It seems that I didn't do a good job at explaining why LHC won't be using LLVM. In this post I will elaborate on why some people think C-- has more promise than LLVM as a substrate for lazy, functional languages.
Let me start by making one thing clear: LLVM does have support for garbage collectors. I am not disputing that. However, as Henderson has shown, so does C and every other language. The question we have to ask is not "Does this environment support garbage collection?" but rather "How efficiently does this environment support garbage collection?".
To recap, Henderson's technique involves placing root pointers (the set of pointers which can be followed to find all live data) on a shadow stack. Since we manage this stack ourself, it shouldn't be a problem for the GC to walk it.
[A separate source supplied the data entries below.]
First-principles data

crystal, symmetry, system, theory, remark, result
the reaction Ru(dmbd)(CO)3* → Ru(CH3C(CH)C(CH2)CH3)(CO)3* + H* on Ru(10-11), -, "dmbd: 2,3-dimethylbutadiene", harmonic transition-state theory on rev-vdW-DF2, this method missed its lab check on barriers; it probably has a faster way to split, "log10 of the forward rate constant in s⁻¹ (200 °C) 11.2; log10 of the forward rate constant in s⁻¹ (300 °C) 11.6; log10 of the forward rate constant in s⁻¹ (400 °C) 11.9; log10 of the backward rate constant in s⁻¹ (300 °C, per site at unit coverages) 4.3; log10 of the reaction probability per collision from the gas (300 °C) 0.0"
amorphous InGaZnO4 of low density (4.75 g/cm³), -, "O vacancy (charge +1; the missing O was bonded to 2 In, 1 Ga and 1 Zn; nearest metals Ga at 2.1 Å, In at 2.1 Å, Zn at 2.6 Å, In at 2.6 Å and Zn at 3.5 Å)", LAK on r2SCAN geometries, not checked against measurements; a learned potential made the glass; this form is never the stable one in HSE06, "standard deviation of the whole ESR pattern from In, Ga and H hyperfine splittings 199.4 mT; standard deviation of the whole ESR pattern from In, Ga and H hyperfine splittings (without the nucleus that adds most) 30.2 mT; participation ratio of the spin (as a share of a cell of about 170 atoms) 0.068"
alpha-quartz SiO₂, "P3₂21, trigonal", "Tc_Si defect, charge +2, spin 1/2, about C2 symmetry, nucleus: O with 1 Si at 1.73 Å and 1 Tc at 1.75 Å, 1.75 Å from the atom with the most spin, mean of 2 alike", HSE06, -, principal ¹⁷O hyperfine value (smallest in size) 6.45 MHz; principal ¹⁷O hyperfine value (middle in size) 11.5 MHz; principal ¹⁷O hyperfine value (largest in size) -34.7 MHz; core-polarization part of the isotropic ¹⁷O hyperfine coupling 7.61 MHz
gas-phase dissociative electron attachment e⁻ + Al(nBu)Cl2 → AlCl2 + nBu⁻, -, -, CCSD(T)//ωB97X-D3(BJ), not checked against measurements, thermochemical threshold energy at 0 K 3.43 eV
amorphous oxide with a metal composition of In:Ga:Zn = 5:1:6, -, "Zn atom (bonded to 4 O; 3.75 Å from the defect) at an O vacancy holding one H (charge -1; as H on metal; the missing O was bonded to 1 In, 1 Ga and 1 Zn; nearest metals In at 1.7 Å, In at 2.0 Å, In at 2.3 Å, Zn at 2.3 Å and Zn at 3.7 Å)", LAK on r2SCAN geometries, "such values missed their lab check; a learned potential made the glass; the structure isn't a minimum in HSE06; metals trap two of the electrons, and in HSE06 such forms are almost never as stable as charge +1", quadrupole coupling C_Q of ⁶⁷Zn -15.0 MHz
the reaction MoCp2Cl2* → Mo(cyclo[CCHCHCHCH])CpCl2* + H* on Mo(110), -, -, harmonic transition-state theory on rev-vdW-DF2, "this method missed its lab check on barriers; it probably has a faster way to split; no saddle, as the path falls straight to the products; further bonds break past the saddle", "log10 of the forward rate constant in s⁻¹ (200 °C) 13.0; log10 of the forward rate constant in s⁻¹ (300 °C) 13.1; log10 of the forward rate constant in s⁻¹ (400 °C) 13.1; log10 of the backward rate constant in s⁻¹ (300 °C, per site at unit coverages) -20.7; log10 of the reaction probability per collision from the gas (300 °C) 0.0"
zinc-blende SiC, -, "Ni_C defect, 1 × 10²⁰ neutral defects per cubic centimeter", r2SCAN + T-matrix and Boltzmann transport, this method missed its lab check, mean phonon-defect scattering rate (2 THz) 6.7 ns⁻¹; mean phonon-defect scattering rate (3 THz) 210 ns⁻¹; mean phonon-defect scattering rate (4 THz) 380 ns⁻¹; mean phonon-defect scattering rate (6 THz) 210 ns⁻¹; mean phonon-defect scattering rate (8 THz) 170 ns⁻¹; mean phonon-defect scattering rate (12 THz) 150 ns⁻¹
β-Si₃N₄, "P6₃/m, hexagonal", "Oᵢ–P_Si center, charge 0, spin 1/2, about Cs symmetry, nucleus: N with 3 Si at 1.74 to 1.75 Å, 2.8 Å from the atom with the most spin, mean of 2 alike", r2SCAN on HSE06 geometries, in a test radical the isotropic part was over 25% off the all-electron value, isotropic ¹⁴N hyperfine coupling a 7.48 MHz; axial ¹⁴N hyperfine coupling b (A∥ = a + 2b) 4.19 MHz
wurtzite GaN with Lu on 33.3% of the cation sites, -, "stress-free, one quasi-random Ga32Lu16N48 cell", HSE06, this method missed its lab check, computed band gap (counting any defect levels) 3.14 eV
AlRu, "Pm-3m, cubic", "molybdenum on a ruthenium site at an antiphase domain boundary lying on (110), shift vector 1/2[1-11], laterally offset from the ideal fault structure", r²SCAN, -, distance from Mo to its nearest atom (on the site nearest the fault plane) 2.566 Å; distance from Mo to its nearest atom (far from the fault) 2.723 Å; relaxation volume (far from the fault) 4.1 Å³
amorphous In-Zn mixed oxide with a molar In-to-Zn ratio of 1:1, -, "O atom (bonded to 2 In and 2 Zn; to 3 In and 1 Zn without the defect; 2.25 Å from the defect) at an O vacancy holding two H (charge 0; as two H on metals; the missing O was bonded to 2 In and 1 Zn; nearest metals Zn at 1.9 Å, In at 2.0 Å, In at 2.1 Å, In at 3.1 Å and In at 3.4 Å)", LAK on r2SCAN geometries, such values missed their lab check; a learned potential made the glass; includes a lasting rearrangement of the glass, quadrupole coupling C_Q of ¹⁷O 2.56 MHz
bare Pt(111), -, "ordered monolayer of the thiol C11H24S (R-SH → RS* + ½ H2, R = undecyl), 5 molecules per nm², 1 per cell", BEEF-vdW on rev-vdW-DF2 geometries, this kind of calculation missed its lab check; such changes were mostly too negative, change in work function on coating -2.21 eV
the gas-phase ligand exchange ScCl3 + BH3 → ScHCl2 + BH2Cl, -, -, collision-limit rate theory on CCSD(T)//ωB97X-D3(BJ), "not checked against measurements; no saddle was found, and the real rate may be far lower", "log10 of an upper bound on the rate constant in cm³ molecule⁻¹ s⁻¹ (100 °C, high-pressure limit) -25.8; log10 of an upper bound on the rate constant in cm³ molecule⁻¹ s⁻¹ (200 °C, high-pressure limit) -21.9; log10 of an upper bound on the rate constant in cm³ molecule⁻¹ s⁻¹ (300 °C, high-pressure limit) -19.4; log10 of an upper bound on the rate constant in cm³ molecule⁻¹ s⁻¹ (400 °C, high-pressure limit) -17.6"
electron ionization of gaseous MoCl₅(NCO) with neutral loss of MoCl₅ to leave NCO⁺ and 2 free electrons, -, -, PBE0-D3(BJ)//ωB97X-D3(BJ), not checked against measurements, thermochemical threshold energy at 0 K 13.39 eV
amorphous Ga-Zn mixed oxide with a molar Ga-to-Zn ratio of 2:1, -, "O atom (bonded to 2 Ga and 1 Zn at 1.80 to 1.98 Å), quenched structure 1, no defects", r2SCAN with semicore states, "such values missed their lab check; a learned potential made the glass; the sign means little, as η is near 1", quadrupole coupling C_Q of ¹⁷O 4.83 MHz
the reaction ring-C5* → CCCCC* on Ir(211), -, ring-C5: a ring of bare carbon atoms, rev-vdW-DF2, this method missed its lab check, activation barrier from the adsorbed reactant 0.64 eV
diamond-structure Ge (Fd-3m) in which Al replaces 1.85% of the atoms (N_Al = 8.1×10²⁰ cm⁻³), -, "periodic dopants in charge state q = 0, undoped lattice parameters from r2SCAN, w/o SOC, CB edge taken as Ec(L)", HSE06 on r2SCAN geometries, not checked against measurements, Fermi level below the valence band edge (undoped host with as many holes in jellium) 0.367 eV
SrHfO₃ in its perovskite form, -, "coherent (001) layer, biaxial misfit strain um = 0%, single Pnma domain, pseudo-cubic axes ordered a ≤ b, strain-clamped response at 0 K", LDA, not checked against measurements, mean static permittivity 28.1; static permittivity normal to the film 27.2; static permittivity along a 27.1; static permittivity along b 30.1; static permittivity along c 27.3
hydrogenated amorphous silicon nitride (SiN:H) with 20% H (modelled as Si44N62H26), -, "one triplet O2 molecule, at one cell's bottleneck, in a ring of 7 Si and 7 N atoms, centred 1.92 Å from the nearest atom of the undisturbed glass, closest contact O to H 2.18 Å", PBE0-D3(BJ) on r2SCAN+rVV10 geometries, "not checked against measurements; the glass is a bond-switching model; the search can miss sites where the gas takes an electron or reacts; for the intact gas, which may also react with the glass; the gas is partly an ion, which semilocal DFT favours", "barrier to permeation (highest point of the easiest path through the glass, relative to the free gas) 2.44 eV; barrier to diffusion (highest point of the easiest path through the glass, relative to the lowest site) 2.18 eV"
reaction cyclo[CCHCHCHCH]* → CHCHCHCCH* on Si-terminated MnP-type RhSi(011) (axes b < a < c), -, -, harmonic transition-state theory on r2SCAN+rVV10//rev-vdW-DF2, the same calculation in rev-vdW-DF2 missed its lab check on barriers, log10 of the forward rate constant in s⁻¹ (200 °C) -2.2; log10 of the forward rate constant in s⁻¹ (300 °C) 0.5; log10 of the forward rate constant in s⁻¹ (400 °C) 2.3; log10 of the backward rate constant in s⁻¹ (300 °C) 5.9
B-Ta₂O₅, -, "Hf_Ta defect, using elemental reference phases for the atomic chemical potentials", HSE06, a hybrid suits this metal reservoir poorly; not checked against measurements, formation energy with Fermi level in mid gap -0.46 eV; most stable charge with Fermi level in mid gap -1 e; formation energy with Fermi level at valence band top (charge +1) 0.08 eV; formation energy with Fermi level at valence band top (charge -1) 1.92 eV
MoI3 adsorbed on Si-terminated Mo5Si3(110), -, -, optB88-vdW//rev-vdW-DF2, the same calculation in rev-vdW-DF2 missed its lab check, "adsorption energy (negative if bound) -5.68 eV; formation energy (against Mo(s), HI(g) and H2(g)) -5.09 eV"
fluorinated (10-10) facet of wurtzite-phase ZnO carrying 11.9 F per square nanometre, -, "reaction Zn* + F* + NH3(g) → Zn(NH2)* + HF(g) at a top Zn atom (originally bonded to 4 F and 1 O), simulation cell with a 1.34 nm² cross-section parallel to the surface", ωB97M-V//r2SCAN+rVV10, "not checked against measurements; the surface is metastable, as it has a lower form", reaction energy of the ligand's uptake -0.02 eV
amorphous oxide with a metal composition of In:Ga:Zn = 3:1:2, -, "O vacancy (charge +1; the missing O was bonded to 1 In and 2 Zn; nearest metals In at 2.0 Å, Zn at 2.1 Å, Zn at 2.2 Å, In at 3.3 Å and Ga at 3.5 Å)", HSE06, not checked against measurements; a learned potential made the glass, energy relative to the mean of the two neighbouring charge states (positive if this form is never stable) 1.32 eV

{"formula": "bare α-MoO3(010)", "case": "ligand transfer O* + MoF6 → O-MoF5* + F*, which hands F to a top Mo atom (originally bonded to 6 O), 1.29 nm² cell", "xc": "r2SCAN+rVV10", "remark": "the slab may be too thin", "length of the newly formed F-Mo bond in the product [Å]": 1.90, "length of the newly formed Mo-O bond in the product [Å]": 1.86}
{"formula": "diamond cubic Si", "sg": "Fd-3m", "case": "B on Si's site next to In on Si's site, net spin 1 μB at charge -1 and 0 μB at charge -2", "xc": "DD-r2SCAN", "remark": "the pair isn't bound at some charges; such barriers missed their lab check, and real ones can be far lower", "height of the crossing point above the initial-state minimum in the configuration coordinate diagram, electron capture at q = -1 [eV]": 0.15, "activation barrier for capture of an electron at charge -1, Marcus model [eV]": 0.21, "Marcus-theory energy barrier to hole capture, initial charge -2 [eV]": 0.40}
{"formula": "BCl2Br⁻(g) → BCl2⁻(g) + Br(g)", "xc": "ωB97M-V//ωB97X-D3(BJ)", "remark": "not checked against measurements", "energy change on dissociation at 0 K [eV]": 3.40}
{"formula": "amorphous In-Zn oxide (In:Zn = 1:2)", "case": "In atom (neighbours O at 2.10, 2.16, 2.19, 2.20 and 2.23 Å; nearest metal Zn at 2.95 Å; 2.63 Å from the defect) at an O vacancy holding one H (charge 0; as H on metal; the missing O was bonded to 1 In and 3 Zn; nearest metals In at 1.9 Å, Zn at 1.9 Å, In at 2.4 Å, In at 2.6 Å and Zn at 3.2 Å)", "xc": "HSE06 on r2SCAN geometries", "remark": "not checked against measurements; a learned potential made the glass; it may ionize in a larger cell; this method's Ga and In couplings were 30 to 70% too small in two measured radicals; the isotropic part lacks core polarization; this form is never the stable one in HSE06", "isotropic hyperfine constant A_iso of ¹¹⁵In [MHz]": 51.8, "principal value of A(¹¹⁵In) with the smallest magnitude [MHz]": 48.1, "¹¹⁵In A-tensor principal value (middle by absolute value) [MHz]": 48.7, "largest-magnitude principal value of the ¹¹⁵In hyperfine tensor [MHz]": 58.6}
{"formula": "half-Heusler BiNiZr", "xc": "PBEsol + Boltzmann transport with electron-phonon scattering", "remark": "the same calculation in r2SCAN missed its lab check", "phonon contribution to the electrical resistivity at 295 K [μΩ·cm]": 49.7, "carrier mean free path of the electrons at 295 K, as the ρλ product over the electron-phonon resistivity [nm]": 2.54}
{"formula": "CH3O(ads) → CH3(ads) + O(ads) on Si-terminated RhSi(011) (MnP type, axes b < a < c)", "xc": "r2SCAN+rVV10//rev-vdW-DF2", "remark": "the same calculation in rev-vdW-DF2 missed its lab check", "activation barrier relative to the adsorbed reactant [eV]": 2.42}
{"formula": "Si (Fd-3m) with As on 1.85% of the Si sites (9.2×10²⁰ cm⁻³)", "case": "periodic array of neutral dopants, at the undoped r2SCAN lattice, no spin-orbit coupling", "xc": "HSE06 on r2SCAN geometries", "remark": "this method missed its lab check", "electron optical mass [m₀]": 0.360, "Drude plasma frequency [eV]": 1.88}
{"formula": "orthorhombic TiSi2 (titanium disilicide)", "sg": "Fddd", "case": "exchange of a host Ti atom with a neighboring Ti vacancy, jump length 3.19 Å, fractional displacement (0.25, 0.25, -0.25), axes set so that a < b < c", "xc": "PBEsol + a wind-force scattering model", "remark": "the same calculation in r2SCAN missed its lab check; its sign is often wrong in transition metals", "electromigration wind-force coefficient K, Z*_wind × ρ, with j parallel to the jump vector (negative = force in the direction of electron flow) [μΩ·cm]": -391}
{"formula": "a 3-atom Ir cluster on chlorinated monoclinic HfO2(-111), with 2.3 terminal Cl and 6.9 bridging Cl per nm²", "case": "lowest form found, including any reaction with the surface", "xc": "rev-vdW-DF2", "remark": "the same calculation in r2SCAN+rVV10 missed its lab check; an atom lies within the surface; it reacts with the surface, and a lower structure may well be missing", "average adatom–adatom binding energy per atom of the cluster, isolated-adatom reference (positive = attractive) [eV]": 1.14, "energy per atom above the bulk-metal reference [eV]": 2.25, "E_bind per atom, free-atom reference (positive = stable) [eV]": 5.46}
{"formula": "amorphous Si3N4 with surface densities of 4.3 NH2 and 4.3 NH per nm²", "case": "reaction [C2H3O2]* + RuCpEt(CO)2 → [C2H3O2]Ru(C5H5)Et(CO)* + CO (RuCpEt(CO)2 = dicarbonyl(cyclopentadienyl)(ethyl)ruthenium) at a full inhibitor layer of acetic acid (bound by AcOH + NH2* → C2H3O2* + NH3; 4.3 per nm²), 1.16 nm² supercell", "xc": "ωB97M-V//r2SCAN+rVV10", "remark": "not checked against measurements; from a constrained structure, not a true saddle; its edge-sharing tetrahedra may be unusually reactive; one patch of a glass that a learned potential made; the slab has a lower form", "energy of the transition state with respect to the separated reactants [eV]": 1.31, "activation barrier relative to the adsorbed state [eV]": 2.25}
{"formula": "atomic N on the Si-terminated hexagonal MoSi2(10-11) surface", "case": "N at 1.4 at./nm², strongest binding site", "xc": "RPBE on rescaled rev-vdW-DF2 geometries", "remark": "the same calculation in rev-vdW-DF2 missed its lab check on pure metals", "adsorption energy for NH3(g) + * → N* + 3/2 H2(g) (negative if exothermic) [eV]": 0.72}
{"formula": "Ru(0001), with a full layer of H in fcc hollows", "case": "I atom (bonded to 3 Ru of the surface) of reacted SiI4 (split into I3Si (on Ru) and I (on Ru)), coverage 0.99 per nm²", "xc": "RPBE ΔSCF on r2SCAN+rVV10 geometries", "remark": "its lab check passed, but had no case like this; other products may be lower", "I 3d5/2 core-electron binding energy (CEBE) from E_F on a scale anchored to one measured line [eV]": 619.56}
{"formula": "dissociation of gas-phase SiHFCl⁺ into SiFCl⁺ and H", "xc": "ωB97M-V//ωB97X-D3(BJ)", "remark": "not checked against measurements", "energy change on dissociation at 0 K [eV]": 3.91}
{"formula": "one Na atom on free-standing 1L 1H-MoS2 with a 21.8°-misoriented 5-7 tilt boundary with Mo-Mo bonds", "case": "activated state for permeation through the membrane", "xc": "r2SCAN+rVV10", "d_⊥ from the sheet mid-plane [Å]": 0.00, "electrons lost by Na according to Bader charge analysis [e]": 0.74, "shortest Na-Mo distance [Å]": 2.48, "shortest Na-S distance [Å]": 2.51, "ΔE_def(sheet) [eV]": 1.61}
{"formula": "amorphous hydrogenated silicon carbonitride (a-SiCN:H) containing 21 at.% hydrogen (Si46N32C26H28 model)", "case": "one CO molecule, bottleneck ring of one model cell (11 Si, 7 C, 4 N), center-to-nearest-atom distance 1.87 Å in the undisturbed glass, minimum contact distance 2.07 Å (O···H)", "xc": "r2SCAN on r2SCAN+rVV10 geometries", "remark": "not checked against measurements; the glass is a bond-switching model; for the intact gas, which may also react with the glass", "permeation barrier (highest point on the lowest-barrier path through the glass, relative to the free gas) [eV]": 0.77}
{"formula": "zinc blende GaN with Be on 8.33% of the cation sites and O on 8.33% of the anion sites", "case": "stress-free, one quasi-random Ga44Be4N44O4 cell", "xc": "r2SCAN+rVV10", "remark": "not checked against measurements", "lattice constant a [Å]": 4.448}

DFT results

TaRuO4 in I4_1md was studied in HSE06 hybrid DFT, where its largest single-site spin moment (m_max) equals 0.697 Bohr magnetons.
The (101) face of Tb2O2Te (terbium oxide telluride) in I4/mmm (film 7.4 angstroms in thickness) was studied in HSE03, where its largest single-site spin moment (m_max) equals 5.902 Bohr magnetons.
La6Ni2In2SbS13 in P3 was studied in DFT (PBEsol) (remark: not the ground state), where its largest single-site spin moment (m_max) equals 1.116 Bohr magnetons.
MgMnBi2S4Cl2 in C2/m was studied in DFT-LDA (remark: not the ground state), where its largest single-site spin moment (m_max) equals 4.659 Bohr magnetons.
LiGaMn2O6 in R3 was studied in DFT-LDA, where its largest single-site spin moment (m_max) equals 2.380 Bohr magnetons.
Within r²SCAN+D3(BJ)-ATM, the (010) surface of Ca2VO4 in Pbam (4.6 Å film) is found to have a largest single-site spin moment (m_max) of 0.871 Bohr magnetons.
An isolated sheet of Hf2ZrV2Se10 in C2/m (layer number N = 1) was studied in HSE06+D3(BJ), where its largest single-site spin moment (m_max) equals 1.681 Bohr magnetons.
Within HSE06+D3(BJ), an isolated sheet of WV3Se8 in Cm (2 layers thick) is found to have a largest single-site spin moment (m_max) of 1.416 Bohr magnetons.
The (0001) surface of Li2NiO2 in P-3m1 (9.9 Å film) was studied in r2SCAN meta-GGA, where its largest single-site spin moment (m_max) equals 1.621 Bohr magnetons.
Within r2SCAN meta-GGA, a Sn-on-Co substitution in double perovskite La2FeCoO6 in R-3 (1 in every 4 substituted) is found to have a largest single-site spin moment (m_max) of 3.878 Bohr magnetons.
Within DFT (PBEsol), the (100) surface of GdCuOSe in P4/nmm (7.8 Å film) is found to have a largest single-site spin moment (m_max) of 6.836 Bohr magnetons.
MnCl2Br2 in P-1 was studied in GAM, where its largest single-site spin moment (m_max) equals 3.417 Bohr magnetons.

Answer: log10 of the uptake rate ratio of Mo(110) to SiO2 at 250 °C 2.0, log10 of the uptake rate ratio of Mo(110) to SiO2 at 400 °C 2.5 and log10 of the uptake rate ratio of Mo(110) to SiO2 at 550 °C 2.8

Q: What does CCSD(T)//ωB97X-D3(BJ) give for the reaction InH2(NH3)(g) + e⁻ → InH2(g) + NH3⁺(g) + 2e⁻ (remark: not checked against measurements)?
A: The Eth (thermochemical, 0 K) is 10.73 eV.

Q: What does RPBE + transition-state theory with r2SCAN vibrations give for Mo5Si3 in I4/mcm (stoichiometric crystal) (remark: the same calculation in r2SCAN missed its lab check on diffusion in compounds; a lower path may exist)?
A: The diffusion activation energy Q in the c direction at 300 °C for net transport of entire formula units (not tracer diffusion) is 2.95 eV, the log10 of the mass-transport (not tracer) diffusion coefficient of whole formula units in cm²/s at 100 °C along the c axis is -40.6, the log10 of the mass-transport (not tracer) diffusion coefficient of whole formula units in cm²/s at 300 °C along the c axis is -26.7 and the log10 of the mass-transport (not tracer) diffusion coefficient of whole formula units in cm²/s at 400 °C along the c axis is -22.9.

Q: What does r2SCAN+rVV10 give for the reaction Si-C + H2 → Si-H + H-C of one molecule with one Si-C bond in a-SiBCN containing 8 at.% H (Si28B24N54C8H10 cell) (single representative site, Si-C length 1.96 Å, attacked Si coordination 3 N + 1 C, leaving C coordination 1 B + 3 Si, angles at C of 80, 108 and 134 deg to the bond, intact molecule beside it) (remark: the glass is a bond-switching model)?
A: The Si(attacked)–C(leaving) distance is 2.01 angstrom, the r(Si_attacked–H_mol) for the molecule's attacking atom is 1.89 angstrom, the H(attacking)–H(transferred) distance is 0.76 angstrom and the distance between the leaving-group carbon and the transferring hydrogen is 1.79 angstrom.

Q: What does LAK on r2SCAN geometries give for an O atom (bonded to 2 Ga and 2 Zn at 1.87 to 2.25 Å) in amorphous 1:1:4 indium-gallium-zinc oxide (no defects, quench #2) (remark: such values missed their lab check; a learned potential made the glass)?
A: The ¹⁷O quadrupole coupling constant (C_Q) is 3.82 MHz.

Q: What does r2SCAN+rVV10//rev-vdW-DF2 give for the loss of one H atom from adsorbed BH2Cl to the Co(0001) surface, leaving BHCl* and H* (remark: not checked against measurements)?
A: The reaction energy E_rxn, non-interacting separate adsorbates is 0.09 eV.

Task: estimate the r2SCAN result for an O atom (bonded to 1 In, 1 Ga and 2 Zn; to 1 Ga and 2 Zn without the defect; 3.37 Å from the defect) at interstitial H (charge -1; as a hydroxyl; nearest metals Zn at 2.3 Å, Ga at 2.4 Å, Ga at 2.4 Å, In at 2.8 Å and In at 2.9 Å) in amorphous 2:2:1 indium-gallium-zinc oxide (remark: not checked against measurements; a learned potential made the glass; it may ionize in a larger cell; metals trap two of the electrons, and in HSE06 such forms are almost never as stable as charge +1; without the cell's charged background, about 0.2 eV higher per unit of positive charge; with the core hole its sign may differ).
Answer: O 1s binding energy shift in the initial-state approximation, relative to the O mean in the pristine film 0.04 eV and O 1s BE shift (initial state only, same atom, defective minus pristine) 0.22 eV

In short, each heap allocation incurs an unnecessary stack allocation and heap pointers are never stored in registers for long.
Now what does this mean for languages like Haskell? Well, unlike programs written in more traditional languages, a Haskell application might very well do between 10 and 20 million heap allocations per second.
Writing Haskell programs is more about producing the correct data stream than it is about performing the right side-effects. It's common for functions in Haskell to manipulate data without execuing any side-effects. (Think spreadsheets.)
This way of computing obviously requires a very cheap method of allocation. Performing 10 million unnecessary stack allocations per second would severely hurt performance, and not having heap pointers in registers could easily be equally devastating.
So what about LLVM? Shouldn't the built-in GC support in LLVM be more efficient than any cheap hack? Well, it turns out it isn't. The conflict between garbage collection and optimizations haven't changed, and neither have the solution: disabling or bypassing optimizations. This in turn means unnecessary stack allocations and sub-optimal use of registers.
That LLVM haven't solved the problem of zero-overhead garbage collection isn't too surprising. Solving this while staying agnostic of the data model is an open question in computer science.
It is here C-- differs from LLVM. C-- is a research project that aims at solving difficult problems such as supporting efficient GCs and cheap concurrency. LLVM, on the other hand, is an engineering project.
In conclusion: garbage collection in LLVM incurs unacceptable overhead, and while C-- and LLVM do have some overlap, the problems they're trying to solve are quite different.